Misery when baby love goes missing
LOLA’S ‘ SCREAMS PEEL THE SKIN FROM HER FLESH’
IN late 1939, in the early mess of World War II, Virginia Woolf read in the writings of Sigmund Freud that a ‘‘ violently disturbing conflict of love and hate is a common feeling; and is called ambivalence’’.
That word, ‘‘ violently’’: it transforms the idea of ambivalence from something wishywashy — a shrug — into a pendulum that swings from one extreme to another.
And this ambivalence drives the fast pace of Eleanor Limprecht’s powerful debut novel What Was Left, a work that will probably be discussed as much for the trigger of its action — a new mother, Rachel, walks away from her husband, Peter, and their baby, Lola — as for its literary strength.
Rachel’s ambivalence sees her ‘‘ split in two’’, longing for and dreading her life ‘‘ in equal measure’’.
But this book is not just about maternal flight. Rachel’s quest may be sparked by a crisis of new motherhood — the noise (Lola’s ‘‘ screams peel the skin from her flesh’’), the tiredness and the strange melange of instructions, rules, handbooks and judgments that seem to attend it these days — but her subsequent journey pushes on like a thriller.
There’s nothing subtle about the issues Sydneysider Rachel needs to unravel or the people she meets as she does. Apart from Lola, she has a father, Gunther, who disappeared when she was six, and a mother, Judy, whom she can only describe as cold.

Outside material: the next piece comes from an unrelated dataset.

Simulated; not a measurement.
{"formula": "LuNiSb", "space_group": "F-43m", "property": "Pockels effect", "method": {"name": "r²SCAN perturbation theory for χ⁽²⁾, the Raman tensors, the Born charges and the vibrations at Γ, in a clamped cell at 0 K and at low optical frequency", "program": "The DFT code, with our own scripts for combining those by Veithen, Gonze and Ghosez's formula", "known_error": "In our tests on three crystals whose gaps in r²SCAN are under 1.5 eV, CdSe's r was 0.9 times the measured one, GaAs's 1.4 times, and CuCl's had the wrong sign."}, "notes": ["r is in Voigt's notation, with x, y and z along a, b and c. Symmetry gives the entries that aren't listed, and all change sign in the inverted crystal.", "Each largest value is over all polarisations of the light and directions of the field. The field's sense, which isn't given, is the one that makes r positive, and its parts' signs follow that.", "A field E changes the refractive index n by −n³rE/2.", "A direction in square brackets is a lattice vector's.", "The values leave out spin–orbit coupling."], "caution": "The crystal's structure or ground state is in some doubt; see the notes after the results.", "values": {"largest_r_pm_per_V": 2.77, "largest_n3r_pm_per_V": 190, "largest_n3r_over_the_permittivity_along_the_field_pm_per_V": 9.66, "of_the_largest_r": {"light_polarised": "along [111]", "field": "along [111]", "electrons_part_pm_per_V": 3.56, "ions_part_pm_per_V": -0.79, "clamped_permittivity_along_the_field": 19.7, "vibrations_that_give_most": [{"frequency_cm-1": 189, "part_pm_per_V": -0.92, "kinetic_energy": "83% on Ni and 11% on Sb"}, {"frequency_cm-1": 160, "part_pm_per_V": 0.13, "kinetic_energy": "55% on Sb and 45% on Lu"}]}, "r_pm_per_V": {"r41": 2.4}, "electrons_parts_pm_per_V": {"r41": 3.08}, "ions_parts_pm_per_V": {"r41": -0.69}, "refractive_index": 4.094}, "structure": {"cell": {"a": 6.225}, "sites": [["Lu", "4a", 0, 0, 0], ["Ni", "4c", 0.25, 0.25, 0.25], ["Sb", "4b", 0.5, 0.5, 0.5]], "relaxed_in": "r²SCAN", "starting_structure": "a measured one from the Crystallography Open Database"}, "ground_state": {"method": "r²SCAN", "program": "dft", "energy_above_hull_meV_per_atom": 0, "magnetic_order": "none"}, "notes_on_the_results": {"notes": ["The electrons' response keeps r²SCAN's own gap, which is about 0.3 eV on its k-mesh, though a mesh can miss the band edges. The cell is clamped, as above its acoustic resonances, so the part that a piezoelectric strain adds is left out.", "The product n³r is largest for about the same light and field as r.", "The ratio of n³r to the clamped permittivity along the field is largest for about the same light and field as r.", "The remaining notes are on the crystal's structure and ground state.", "Without spin–orbit coupling, a narrow gap in r²SCAN of a compound of Sb, Te, Hg or Tl can be too wide as well as too narrow."]}, "run_times": {"this_property": ["r²SCAN DFPT Raman tensors and χ⁽²⁾ with their ground state (3 atoms, 5×5×5 k-mesh, 10×10×10 k-mesh for the density and further k-points of its own for the field's response): 75 s on 16 vCPUs (AMD EPYC).", "r²SCAN DFPT Γ-point phonons, permittivity and Born charges with their ground state (3 atoms, 7×7×7 k-mesh, further k-points of its own for the field's response): 19 s on 4 vCPUs (Intel Xeon 6975P-C).", "Together these used 21 vCPU-minutes."]}}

Judy’s mother, Rose, made her own messy maternal transactions, which makes the family feel cumulatively damaged — not to mention thousands of kilometres away in the US.

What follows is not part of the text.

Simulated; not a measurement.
{"formula": "YAcUO6", "space_group": "P-31c", "property": "effective masses", "method": {"name": "r²SCAN without spin–orbit coupling or phonons, as the bare bands' conductivity masses, averaged over each edge's carriers at 300 K", "program": "The DFT code and BoltzTraP2 26.3.1"}, "notes": ["A carrier's mass is the harmonic mean over directions.", "The distance to the next band is the least at one k-point, among the states within 0.1 eV of the edge.", "Values are capped at 50 mₑ. A heavier mass is only rough, and the interpolation's noise can make it far too light.", "In reality an actinide's 5f bands are much changed by spin–orbit coupling and by correlation, which are left out, so the figures for any edge that is made of them are only a rough guide.", "The remaining notes are on the crystal's structure and ground state.", "Where empty 5f levels set the gap, that in r²SCAN can be far narrower than a hybrid functional's, and we haven't tested it against measurement.", "With spin–orbit coupling a gap in r²SCAN is usually too narrow, so it needn't be nearer the real one than the gap without."], "caution": "Some of these results are doubtful; see the notes after them.", "structure": {"cell": {"a": 5.845, "c": 10.191}, "sites": [["Y", "2c", "1/3", "2/3", 0.25], ["Ac", "2b", 0, 0, 0], ["U", "2d", "2/3", "1/3", 0.25], ["O", "12i", 0.0221, 0.3725, 0.6416]], "relaxed_in": "r²SCAN", "starting_structure": "a calculated one from the Alexandria database"}, "values": {"electron_mass_mₑ": "over 50", "electron_masses_by_direction_mₑ": {"in the ab plane": "over 50", "along c": "over 50"}, "electron_density_of_states_mass_mₑ": 50, "effective_density_of_conduction_states_at_300_K_per_cm3": 8.8e+21, "conduction_bottom_at": "Γ", "distance_to_the_next_conduction_band_eV": 0.0, "hole_mass_mₑ": 3.7, "hole_masses_by_direction_mₑ": {"in the ab plane": 9.4, "along c": 1.7}, "hole_density_of_states_mass_mₑ": 4.6, "effective_density_of_valence_states_at_300_K_per_cm3": 2.4e+20, "valence_top_at": "Γ", "distance_to_the_next_valence_band_eV": 0.15}, "ground_state": {"method": "r²SCAN", "program": "dft", "energy_above_hull_meV_per_atom": 61, "magnetic_order": "none"}, "notes_on_the_results": {"notes": ["Electrons, whose edge lies at Γ: 930 mₑ in the ab plane and 490 along c, with a harmonic mean of 720. Their density-of-states mass, with all bands and valleys, is 49.6 mₑ. At the edge's own wavevector, the next band lies 0.03 eV higher. Among the states within 0.1 eV of the edge, that vertical distance falls to zero.", "With spin–orbit coupling the valence top is at M, so the holes' masses may differ from these."], "on_the_method": {"known_error": "We have no test on bands as narrow as its electrons' and holes', whose masses depend strongly on the functional, and whose real carriers often hop as small polarons."}}, "run_times": {"this_property": ["r²SCAN single point with band energies (18 atoms, 48 k-points, bands at 28 k-points): 34 s on 4 vCPUs (Intel Xeon).", "r²SCAN single point with band energies, 4 runs (18 atoms, 48 k-points): from 19 s (bands at 166 k-points) to 43 s (bands at 320 k-points) on 16 vCPUs (Intel Xeon), summing to 2.2 min.", "BoltzTraP2, band interpolation and Boltzmann transport (18 atoms, 8 bands, 329 irreducible k-points): 4 s on 4 vCPUs (AMD EPYC).", "Together these used 37 vCPU-minutes."]}}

Peter’s mother, similarly useless, appears once, speedy and self-interested. ‘‘ You know you can always ask me for anything,’’ she tells Rachel as she abandons her and Lola at a cafe to get to an appointment. I believed her as little as Rachel did.
God, I felt for her; where were her friends, her people? Who was bringing her readycooked meals? Holding Lola while she had a long shower? Taking her into the sunshine, beyond rooms that would only amplify crying and frustration? Telling her husband not to turn the telly on as soon as he came home?
Perhaps she had no choice but to face up to the psychological strands she had long held in abeyance — the hidden pasts; the dangerous silences — and the ways they now had an impact on Lola, whom she feared hurting and, perhaps, simply feared?
Limprecht’s story deftly arranges big themes — ambition, activism, infidelity and obsession — against a rush of backdrops as Rachel takes flight: India, Israel, Switzerland and beyond. There are flashes of love’s different versions, bound up with the damage we do to ourselves and to others.